In essence, all but a small part of the entire book is involved in mediaeval in-fighting and warfare mainly of a nautical nature. The Gbaba did not appear and their only presence is that of a ghostly presence that sometimes interferes to modify behaviour. If you're looking for a grim fight out with the aliens then I would forget it...it just doesn't happen. In fact, the book describes the naval battles between Charis and the other countries that are governed by the church. It's like a reformation battle between the armies of the Pope and those of the breakaway states.
To be fair, David Weber is very good at describing battles and matters to do with the sea. They really come alive in this book and you soon become immersed in the tactics, the weapons and the ships of war. In his creation of Safehold, he has reformed humanity to fight again all the gruesome battles we've gone through in the past. There is no doubt he knows his stuff and you can be assured that when describing certain types of cannons, naval tactics in battles or the sails on boats the descriptions will be accurate.
The 'Safehold' series is now two books strong and another is planned for release in 2009 to take us to approximately 2000 pages of literature devoted to alternate history.
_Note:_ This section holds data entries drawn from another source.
Relaxed structures: ZnAl

Films of ZnAl with (100) faces were cut to different thicknesses. Each has the bulk's composition, and bare surfaces. Indices refer to the conventional cell of the ordered crystal (P4/nmm). On the cubic axes of the simpler crystal in which Al and Zn aren't told apart, (100) is of the type {110}. The in-plane lattice was held at the bulk's, and all atoms relaxed.

ZnAl (P4/nmm), relaxed in r2SCAN:
{"group": "P4/nmm", "origin": 2, "cell": {"a": 2.804, "c": 7.72}, "sites": [["Al", "2c", 0.25, 0.25, 0.3677], ["Zn", "2c", 0.25, 0.25, 0.8812]]}

ZnAl (P4/nmm), relaxed in PBEsol:
{"group": "P4/nmm", "origin": 2, "cell": {"a": 2.805, "c": 7.716}, "sites": [["Al", "2c", 0.25, 0.25, 0.3659], ["Zn", "2c", 0.25, 0.25, 0.8826]]}

The (100) surface of ZnAl (P4/nmm), 4.2 Å film, relaxed in r2SCAN:
6
Lattice="2.8036 0 0 0 7.7194 0 0 0 15.8128" pbc="T T F"
Al 0 2.856 6.524
Zn 0 6.78 6.593
Zn 1.402 0.947 7.906
Al 1.402 4.858 7.906
Zn 0 6.78 9.22
Al 0 2.856 9.289

The (100) surface of ZnAl (P4/nmm), 4.2 Å film, relaxed in PBEsol:
6
Lattice="2.8052 0 0 0 7.7153 0 0 0 15.8128" pbc="T T F"
Al 0 2.844 6.516
Zn 0 6.788 6.592
Zn 1.403 0.942 7.906
Al 1.403 4.858 7.906
Zn 0 6.788 9.221
Al 0 2.844 9.297

The (100) surface of ZnAl (P4/nmm), 7.0 Å film, relaxed in r2SCAN:
10
Lattice="2.8036 0 0 0 7.7194 0 0 0 18.6255" pbc="T T F"
Al 0 2.82 6.638
Zn 0 6.8 6.596
Al 1.402 4.917 7.83
Zn 1.402 0.889 7.873
Al 0 2.885 9.313
Zn 0 6.778 9.313
Zn 1.402 0.889 10.752
Al 1.402 4.917 10.795
Al 0 2.82 11.987
Zn 0 6.8 12.029

The (100) surface of ZnAl (P4/nmm), 7.0 Å film, relaxed in PBEsol:
10
Lattice="2.8052 0 0 0 7.7153 0 0 0 18.6255" pbc="T T F"
Al 0 2.8 6.629
Zn 0 6.818 6.602
Al 1.403 4.919 7.812
Zn 1.403 0.885 7.894
Al 0 2.884 9.313
Zn 0 6.768 9.313
Zn 1.403 0.885 10.731
Al 1.403 4.919 10.814
Al 0 2.8 11.996
Zn 0 6.818 12.024

The (100) surface of ZnAl (P4/nmm), 9.8 Å film, relaxed in r2SCAN:
14
Lattice="2.8036 0 0 0 7.7194 0 0 0 21.4383" pbc="T T F"
Al 0 2.861 6.528
Zn 0 6.787 6.668
Al 1.402 4.871 7.837
Zn 1.402 0.928 7.873
Al 0 2.847 9.286
Zn 0 6.792 9.392
Zn 1.402 0.983 10.719
Al 1.402 4.8 10.719
Zn 0 6.792 12.046
Al 0 2.847 12.152
Zn 1.402 0.928 13.565
Al 1.402 4.871 13.601
Zn 0 6.787 14.77
Al 0 2.861 14.91

The (100) surface of ZnAl (P4/nmm), 9.8 Å film, relaxed in PBEsol:
14
Lattice="2.8052 0 0 0 7.7153 0 0 0 21.4383" pbc="T T F"
Al 0 2.842 6.519
Zn 0 6.8 6.673
Al 1.403 4.874 7.826
Zn 1.403 0.922 7.889
Al 0 2.84 9.283
Zn 0 6.794 9.394
Zn 1.403 0.976 10.719
Al 1.403 4.805 10.719
Zn 0 6.794 12.044
Al 0 2.84 12.155
Zn 1.403 0.922 13.549
Al 1.403 4.874 13.612
Zn 0 6.8 14.765
Al 0 2.842 14.919

The (100) surface of ZnAl (P4/nmm), 12.7 Å film, relaxed in r2SCAN:
18
Lattice="2.8036 0 0 0 7.7194 0 0 0 24.251" pbc="T T F"
Al 0 2.825 6.604
Zn 0 6.8 6.613
Al 1.402 4.903 7.849
Zn 1.402 0.892 7.887
Al 0 2.847 9.345
Zn 0 6.801 9.389
Zn 1.402 0.942 10.736
Al 1.402 4.863 10.703
Al 0 2.857 12.126
Zn 0 6.79 12.126
Zn 1.402 0.942 13.515
Al 1.402 4.863 13.548
Al 0 2.847 14.906
Zn 0 6.801 14.862
Zn 1.402 0.892 16.364
Al 1.402 4.903 16.402
Al 0 2.825 17.647
Zn 0 6.8 17.638

The (100) surface of ZnAl (P4/nmm), 12.7 Å film, relaxed in PBEsol:
18
Lattice="2.8052 0 0 0 7.7153 0 0 0 24.251" pbc="T T F"
Al 0 2.799 6.591
Zn 0 6.821 6.61
Al 1.403 4.906 7.82
Zn 1.403 0.885 7.909
Al 0 2.84 9.341
Zn 0 6.8 9.385
Zn 1.403 0.932 10.74
Al 1.403 4.871 10.7
Al 0 2.848 12.126
Zn 0 6.798 12.126
Zn 1.403 0.932 13.511
Al 1.403 4.871 13.551
Al 0 2.84 14.91
Zn 0 6.8 14.866
Zn 1.403 0.885 16.342
Al 1.403 4.906 16.432
Zn 0 6.821 17.641
Al 0 2.799 17.66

If you're looking for Science Fiction in the form of aliens and battles amongst the stars then do not look here. If you're looking for complex and intriguing Science Fiction then don't look here. How long this series will go on for is anybody's guess. Seven books? Perhaps a dozen? Maybe if the Gbaba ever re-appear they will be beaten and it will probably take a only few pages of the very last novel. Basically, the Gbaba are immaterial and are only a vehicle for the creation of this new world.
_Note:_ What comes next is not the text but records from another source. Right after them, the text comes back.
Relaxed structures: Ta4FeRh

Films of Ta4FeRh with (101) faces were cut to different thicknesses. Each has the bulk's composition, and bare surfaces. The in-plane lattice was held at the bulk's, and all atoms relaxed.

Ta4FeRh (P4/mcc), relaxed in PBEsol:
{"group": "P4/mcc", "cell": {"a": 6.122, "c": 5.11}, "sites": [["Fe", "2a", 0, 0, 0.25], ["Rh", "2c", 0.5, 0.5, 0.25], ["Ta", "8m", 0.1512, 0.3301, 0]]}

The (101) surface of Ta4FeRh (P4/mcc), 3.9 Å film, relaxed in r2SCAN:
12
Lattice="6.1415 0 0 0 8.0224 0 0 0 15.7382" pbc="T T F"
Rh 3.13 1.616 6.451
Ta 5.252 3.406 6.725
Fe 0.171 5.691 6.946
Ta 2.208 7.325 7.02
Ta 2.08 4.004 7.353
Ta 5.275 7.914 7.402
Ta 0.867 1.532 8.336
Ta 4.061 5.442 8.385
Ta 3.933 2.12 8.718
Fe 5.971 3.754 8.792
Ta 0.889 6.04 9.013
Rh 3.011 7.83 9.287

The (101) surface of Ta4FeRh (P4/mcc), 3.9 Å film, relaxed in PBEsol:
12
Lattice="6.1215 0 0 0 7.9743 0 0 0 15.7382" pbc="T T F"
Rh 3.115 1.604 6.466
Ta 5.219 3.377 6.732
Fe 0.153 5.657 6.947
Ta 2.189 7.275 7.003
Ta 2.076 3.972 7.35
Ta 5.241 7.871 7.401
Ta 0.88 1.518 8.337
Ta 4.045 5.418 8.388
Ta 3.933 2.114 8.735
Fe 5.969 3.732 8.791
Ta 0.902 6.012 9.006
Rh 3.006 7.785 9.272

The (101) surface of Ta4FeRh (P4/mcc), 5.9 Å film, relaxed in r2SCAN:
18
Lattice="6.1415 0 0 0 8.0224 0 0 0 17.7004" pbc="T T F"
Rh 3.133 1.556 6.724
Ta 5.215 3.353 6.743
Ta 1.826 7.159 6.7
Fe 0.102 5.552 6.919
Ta 2.096 4.018 7.362
Ta 5.21 7.9 7.363
Ta 0.947 1.499 8.489
Ta 4.072 5.422 8.589
Fe 6.131 3.898 8.85
Rh 3.072 7.909 8.85
Ta 4.072 2.374 9.112
Ta 0.947 6.297 9.212
Ta 2.096 3.778 10.339
Ta 5.21 7.918 10.337
Fe 0.102 2.244 10.782
Ta 1.826 0.637 11
Ta 5.215 4.443 10.958
Rh 3.133 6.24 10.976

The (101) surface of Ta4FeRh (P4/mcc), 5.9 Å film, relaxed in PBEsol:
18
Lattice="6.1215 0 0 0 7.9743 0 0 0 17.7004" pbc="T T F"
Rh 3.127 1.52 6.74
Ta 1.838 7.1 6.721
Ta 5.172 3.311 6.762
Fe 0.102 5.494 6.924
Ta 2.09 3.977 7.379
Ta 5.202 7.835 7.365
Ta 0.936 1.478 8.478
Ta 4.051 5.387 8.573
Fe 0 3.875 8.85
Rh 3.068 7.862 8.85
Ta 4.051 2.362 9.128
Ta 0.936 6.272 9.223
Ta 2.09 3.772 10.321
Ta 5.202 7.889 10.335
Fe 0.102 2.255 10.776
Ta 5.172 4.439 10.938
Ta 1.838 0.649 10.98
Rh 3.127 6.229 10.961

The (101) surface of Ta4FeRh (P4/mcc), 7.8 Å film, relaxed in r2SCAN:
24
Lattice="6.1415 0 0 0 8.0224 0 0 0 19.6626" pbc="T T F"
Rh 3.09 1.593 6.734
Ta 5.099 3.364 6.748
Ta 1.774 7.205 6.663
Fe 0.076 5.575 6.9
Ta 2.009 4 7.369
Ta 5.191 7.894 7.371
Ta 0.945 1.474 8.527
Ta 4.074 5.368 8.56
Fe 6.136 3.774 8.769
Rh 3.06 7.845 8.761
Ta 4.063 2.308 9.206
Ta 0.897 6.226 9.178
Ta 2.079 3.838 10.457
Ta 5.244 7.943 10.485
Fe 0.006 2.372 10.894
Rh 3.081 6.324 10.901
Ta 2.068 0.779 11.103
Ta 5.197 4.672 11.136
Ta 4.133 2.146 12.293
Ta 0.951 6.275 12.292
Fe 6.065 0.571 12.762
Ta 1.042 2.782 12.915
Rh 3.052 4.554 12.928
Ta 4.368 6.964 13

The (101) surface of Ta4FeRh (P4/mcc), 7.8 Å film, relaxed in PBEsol:
24
Lattice="6.1215 0 0 0 7.9743 0 0 0 19.6626" pbc="T T F"
Rh 3.072 1.54 6.745
Ta 1.801 7.121 6.688
Ta 5.1 3.291 6.786
Fe 0.089 5.511 6.906
Ta 2.024 3.95 7.404
Ta 5.183 7.839 7.361
Ta 0.938 1.444 8.536
Ta 4.078 5.341 8.555
Fe 0.007 3.763 8.794
Rh 3.058 7.807 8.782
Ta 4.044 2.297 9.212
Ta 0.9 6.193 9.193
Ta 2.078 3.813 10.45
Ta 5.221 7.891 10.47
Fe 6.115 2.346 10.869
Rh 3.064 6.276 10.881
Ta 2.044 0.769 11.108
Ta 5.184 4.665 11.126
Ta 4.098 2.159 12.259
Ta 0.939 6.245 12.301
Fe 6.033 0.599 12.757
Ta 1.022 2.819 12.877
Rh 3.049 4.569 12.918
Ta 4.321 6.963 12.974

Nonetheless, David Weber has a great following and the sales of his books testify to this. They are page-turners and the fans are crying out for more material as soon as a new book is published and digested. I don't think the fans of these books become immersed in theological discussions on the merits of autocratic religious societies and the freedom of scientists to do what they will. Rather, they are interested in a good story that will keep them occupied and intrigued, which will keep them excited and enthralled. David Weber delivers this is an accomplished manner. While I would not recommend this book to myself, it definitely has mass appeal and I'm sure its financial future will be secure...Safehold.